Updated news on the Gambino, Genovese, Bonanno, Lucchese and Colombo Organized Crime Families of New York City.

Saturday, August 18, 2012

Gambino associate reinvents himself as a succesful car salesman

MEET THE mobster car dealer with an Infiniti of chutzpah.
A reputed Gambino associate convicted of a $20 million securities scam has reinvented himself as a successful car salesman — a lucrative skill he’s hoping will keep him out of prison.
Michael Scarpaci, of Staten Island, is set to begin serving a 25-month federal sentence on Sept. 12.
But his boss at the Long Island Infiniti dealership he has been helping to notch record sales is lobbying to keep him on the payroll until the end of the year.
“If allowed to remain with us until the end of the year it will give us ample opportunity to finish well above our factory objectives for 2012,” Infiniti’s executive manager David Fine wrote in a letter to Federal Judge Jack Weinstein. “He has had a tremendous impact on our organization.”
Fine claims sales at the dealership are the best in seven years — “largely in part to Michael’s hard work and dedication.”
Scarpaci was sentenced in September and has already been granted two adjournments that have allowed him to remain free.
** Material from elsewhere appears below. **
ML-r²SCAN predicts that CuCr(PO4)2 [P21/m, monoclinic] (remark: without LO-TO splitting) has an ω_max(Γ) of 1166 cm^-1. ML-r2SCAN+rVV10 gives ScSnS3 [P-3c1] (remark: without LO-TO splitting) an ω_max(Γ) of 352 cm^-1. ML-r²SCAN gives Ba2BiIrO8 [P-1] (remark: without LO-TO splitting) an ω_max(Γ) of 748 cm^-1. ML-r²SCAN predicts that Al4Ge3O12 [C2/m, monoclinic] (remark: without LO-TO splitting) has an ω_max(Γ) of 913 cm^-1. ML-r²SCAN predicts that Sr6Fe3B2S9N4 [C2/m] (remark: without LO-TO splitting) has an ω_max(Γ) of 1899 cm^-1. ML-r²SCAN predicts that SrBN2H [Pbcm, orthorhombic] (remark: without LO-TO splitting) has an ω_max(Γ) of 3331 cm^-1. ML-r²SCAN gives Zn9O2F14 [P-3, trigonal] (remark: without LO-TO splitting) an ω_max(Γ) of 589 cm^-1. ML-r²SCAN gives Ba3InTa4O12 [Im-3m, cubic] (remark: without LO-TO splitting) an ω_max(Γ) of 729 cm^-1. ML-r²SCAN predicts that Co3NiGe4 [Pm, monoclinic] (remark: without LO-TO splitting) has an ω_max(Γ) of 315 cm^-1. ML-r²SCAN gives Zr3Al [Pmmn, orthorhombic] (remark: without LO-TO splitting) an ω_max(Γ) of 256 cm^-1. ML-r2SCAN+rVV10 predicts that GeS3 [I212121] (remark: without LO-TO splitting) has an ω_max(Γ) of 474 cm^-1. ML-r²SCAN predicts that sodium amide (NaNH2) [I-4, tetragonal] (remark: without LO-TO splitting) has an ω_max(Γ) of 3586 cm^-1.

Federal prosecutors say Scarpaci was a ringleader of the massive scheme that duped more than 1,000 victims into believing they were investing with a Wall St. investment firm called Gryphon Holdings.
In reality, it was nothing more than a boiler room operation run from a Staten Island strip mall.
Assistant U.S. Attorney Roger Burlingame said it’s well past time for Scarpaci to face the music.
“The defendant has also already benefited immeasurably from the court's largesse,” Burlingame stated in court papers.
It’s unclear whether Scarpaci has started paying the $855,018 he has been ordered to forfeit or the $2.1 million he owes victims. His lawyer, Joseph Corozzo, did not return a call.
Scarpaci, 36, told the Daily News he’s just trying to support his wife and four kids.
“With my wife going back to work, my children starting school and me going off to handle this situation, it’s a lot for my family to swallow,” he said from the showroom of the Manhasset dealership.
Scarpaci acknowledged that his customers are unaware of his shady past, and he’s actively tried to scrub the Internet of photos of himself.
“It’s so embarrassing for my career,” he said.
He said it’s easy for his customers to trust him.
“I can only control how I take care of them, how I gain their trust and friendship . . . as if they were customers for life,” he said.
Scarpaci’s Thursday explanation was eerily similar to his secretly recorded spiel at Gryphon on the art of the scam.
“These clients have to befriend you,” Scarpaci told his accomplices, according to a court transcript. Apparently, his sweet talk works. Before the Gryphon fraud, Scarpaci sold cars at a Nissan dealership in Queens — earning between $250,000 and $300,000 in 2009, according to court papers.
His career trajectory might come as a surprise to people familiar with one of his earliest experiences with cars. At the age of 5, he was left alone by his mother and brother in the family car, which was stolen with him in it.
The car thief crashed into a pole, leaving Scarpaci with lingering feelings of abandonment, his lawyer claimed in court papers. In addition to the fraud conviction, Scarpaci’s rap sheet contains prior arrests for illegal gambling and DWI, and court papers document past addictions to alcohol, cocaine and gambling.
The secret of his car success is simple, he said.
“We strive for perfection and only accept excellence,” he said. “You’re not just buying a car, you're becoming part of our family.”